The Waste:Life project explores the relationship between waste and life from multiple angles. It inquires about the meaning of both concepts and about the symbolic regimes that maintain the boundaries between “living” and “wasting.” What do waste and life mean in different disciplinary and cultural contexts? Are those meanings shifting? Drawing from the emergent field of Discard Studies, the project aims to push beyond conventional waste management frameworks and to evoke broader reflection on the systems and power dynamics that generate, represent, and distribute both waste and life, often in ways that contribute to environmental injustice and colonial legacies. Relatedly, it interrogates cultural logics of abjection and efficiency that render some life as essential and others as excessive, wasted, or destined for wastelands. From a different, more uplifting angle, I also explore creative and life-affirming repurposing of waste, whether through art, compost, engineering, or the circular economy.

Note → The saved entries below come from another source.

Cu4PtNi2Al (R-3m, no. 166) was studied in PET-OMat-S (machine-learned potential), where its lowest Γ-point phonon frequency excluding acoustic modes (imaginary reported as negative) equals 80.83 cm^-1.

CdSn5S6 (Pm, no. 6) (+1.5% biaxial strain in the (010) plane, other dimensions held) was studied in r2SCAN meta-GGA, where its directional harmonic mean hole mass ⟨1/m_h*⟩⁻¹ equals 0.409 mₑ.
Simulation summary

With HISS, we obtain for O vacancy in the vicinity of the a-InGaZnO<sub>4</sub>/a-Al<sub>2</sub>O<sub>3</sub> interface (d = 1.5 Å from interface 1 into a-InGaZnO<sub>4</sub>, first shell 1 Ga / 2 In, E<sub>F</sub> = E<sub>V</sub> (a-InGaZnO<sub>4</sub>), μ ref. O<sub>2</sub> molecule) (remark: one site in one model; a nearby site is lower; a lower state of another sort isn't counted; a lower structure may be missing; not checked against measurements) a formation energy (charge +2) of -2.57 eV.
Calculations on CH<sub>3</sub>CH<sub>2</sub>CH adsorbed on the Rh (111) facet with RPBE//rev-vdW-DF2 (remark: the same calculation in rev-vdW-DF2 missed its lab check; some starts fell apart, so it may be short-lived) yield a formation energy (against CH4(g) and H2(g)) of 2.69 eV.
Calculations on atomic H adsorbed on Ru/Si-terminated CsCl-type RuSi(110) with rev-vdW-DF2 (remark: this method missed its lab check) yield a formation energy (against H2(g)) of -0.22 eV.
Calculations on H_i in a-In<sub>2</sub>O<sub>3</sub> (averaged over sites, Fermi level at E<sub>C</sub>, chemical potential from ½H<sub>2</sub>) with r2SCAN (remark: a learned potential made the glass; not checked against measurements) yield a formation energy (charge +1) of -1.49 eV and a formation energy (charge -1, counting only the hydride at -1) of 1.64 eV.
Calculations on one added water molecule (whole or as two hydroxyls) in amorphous In-Zn oxide (In:Zn = 1:2) (at a site beside a void where it rests at charge 0 as two hydroxyls, with O bonded to Zn at 1.95 Å, In at 2.19 Å, Zn at 2.29 Å, and O bonded to Zn at 1.96 Å, Zn at 1.98 Å, Zn at 2.46 Å, Fermi level at the conduction band minimum, against water vapour) with HSE06 (remark: a learned potential made the glass; not checked against measurements, and a related check on crystals missed; without dispersion; one site in one model) yield a formation energy (charge 0) of -0.75 eV.
With HSE06, we obtain for one added water molecule (whole or as two hydroxyls) in amorphous InGaZnO4 of low density (5.53 g/cm³) (at a site beside a void where it rests at charge 0 as two hydroxyls, with O bonded to Ga at 1.97 Å, In at 2.15 Å, and O bonded to Ga at 1.93 Å, In at 2.16 Å, Fermi level at the conduction band minimum, against water vapour) (remark: a learned potential made the glass; not checked against measurements, and a related check on crystals missed; without dispersion; one site in one model) a formation energy (charge 0) of -0.64 eV.
Calculations on Al(dmap)(CH3) adsorbed on Al-terminated θ-CuAl2(001) (dmap: 1-dimethylamino-2-propoxide) with r2SCAN+rVV10//rev-vdW-DF2 (remark: the same calculation in rev-vdW-DF2 missed its lab check) yield a formation energy (against Al(s), CH4(g), H2O(g), NH3(g) and H2(g)) of 2.76 eV.
With r2SCAN, we obtain for an intact O<sub>2</sub> molecule in the interstitial space of amorphous In–Ga–Zn oxide (In/Ga/Zn = 2/3/1) (cavity-adjacent position occupied in the 0 charge state by spin-triplet O<sub>2</sub>, both O atoms uncoordinated by metal, ε<sub>F</sub> at the CBM, chemical potential taken from O<sub>2</sub> gas) (remark: a learned potential made the glass; not checked against measurements, and a related check on crystals missed; without dispersion; one site in one model) a formation energy (charge 0) of 0.70 eV and a formation energy (charge -1) of 0.13 eV.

In 2025/2026, I will be leading a faculty seminar on Waste:Life at Haverford College’s John B Hurford ’60 Center for Arts and Humanities. For more information, visit https://www.haverford.edu/hcah/groups-seminars-forums/faculty-seminars.

Philadelphia Garden Data Collaborative: Preserving Urban Community Gardens

Since 2014, I have been working closely with Philadelphia’s urban agriculture community to help protect the city’s community gardens from land dispossession and displacement resulting from gentrification and development.

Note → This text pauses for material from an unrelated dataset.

Calculations on double perovskite Sr2MgOsO6 with r²SCAN yield a ρ of 6.61 g/cm³, an E$_{hull}$ (compound itself excluded from the hull) of -49 meV atom⁻¹, an atomisation energy per atom of 5.52 eV per atom and a density of states at the Fermi level of 0.34 per eV per atom. With r²SCAN, we obtain for the (10$\bar{1}$4) facet of MgTiB$_{2}$O$_{6}$ [No. 148] a surface energy γ of 0.9 J m-2. With r²SCAN, we obtain for AgNiCoPdO4 [P2/m] a maximum on-site magnetic moment of 0.99 μ_B, a magnetic polarization J of 0.00 T, an abs(P(E$_{F}$)) of 0.00 % and an energy gain of the FM state over the most stable alternative spin configuration of -6 meV per magnetic atom. Calculations on the (01$\bar{1}$2) facet of kagome Sn$_{2}$Fe$_{3}$ with r²SCAN (remark: perhaps lowered by a distortion) yield a surface energy γ of 1.1 J m-2. Calculations on the (110) surface of KSbSeS [Cc] with r²SCAN+rVV10 yield a surface energy γ of 0.2 J m-2. With r²SCAN, we obtain for AlCu$_{3}$GeS$_{5}$ [No. 9] an average volume per atom of 18 A^3/atom. Calculations on Re$_{6}$Sr$_{4}$O$_{19}$ [No. 197] with a learned potential, Reuss's bound at 300 K, on a structure that the potential relaxed and DFT didn't yield a bulk modulus in the Reuss approximation at 300 K computed with a machine-learned force field of 125.5 GPa. Calculations on the cesium lanthanum indium iodide CsLaIn4I8 [P1, no. 1] with r²SCAN yield a high-frequency dielectric constant ε$_{∞}$ (r2SCAN) of 5.60. Calculations on Rb$_{2}$Fr$_{2}$Se [No. 166] with HSE06, intrinsic part, bands filled at 300 K yield a HSE06 SHC of 26 ħ/e S/cm and a HSE06 intrinsic SHC for a spin current polarized along its flow direction of 7 ħ/e S/cm. With r²SCAN, we obtain for HfInN$_{2}$ [No. 166] an average volume per atom of 15 A^3/atom. With r²SCAN, we obtain for CdSr$_{4}$Si$_{7}$ [No. 42] a net spin moment of 0.0 μB/atom. Calculations on DyHS [No. 187] with r²SCAN+rVV10 yield a rigidity modulus of 80 GPa and an elastic modulus (E) of 191 GPa. With HSE, we obtain for UBiCsO$_{6}$ [No. 74] an average volume per atom of 18 A^3/atom. Calculations on CuBF$_{5}$ [No. 85] with r²SCAN+U+rVV10 yield an average volume per atom of 11 A^3/atom. Calculations on GeTe$_{2}$Se$_{2}$S$_{6}$O$_{18}$F$_{6}$ [No. 2] with HSE06+D3 yield a heat of formation of -1.3 eV per atom. Calculations on the (111) surface of Fe7Ni8Ga [I4/mmm] with r²SCAN yield a surface energy γ of 2.1 J m-2.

The majority of the city’s community gardens are located in relatively poor neighborhoods of color, in areas with long histories of racial marginalization and economic disinvestment. The gardens, however, are sources of community abundance, contributing to food security, emotional and physical well-being, biodiversity, and cultural preservation. While these land stewards improve their neighborhoods, many gardens are vulnerable to displacement because they lack full title to the land parcels on which they operate. This is an important issue in the city and one that has galvanized grassroots mobilization and new expressions of solidarity.

As a founding member of the the Philadelphia Garden Data Collaborative (PGDC), I have been deeply involved in generating and stewarding a comprehensive spatial database of the city’s community gardens and their land parcels.1 Using this database, we are able to identify gardens that are at risk for displacement so that the community can rally in support. These data also make it possible to analyze the composition and spatial distribution of gardens across the city with the aim of celebrating, protecting, and supporting their work.2

  1. The PGDC is a partnership of the Neighborhood Gardens Trust, Pennsylvania Horticultural Society, the Public Interest Law Center of Philadelphia, Soil Generation (a collective of black and brown growers), Villanova geography professor Peleg Kremer, and myself.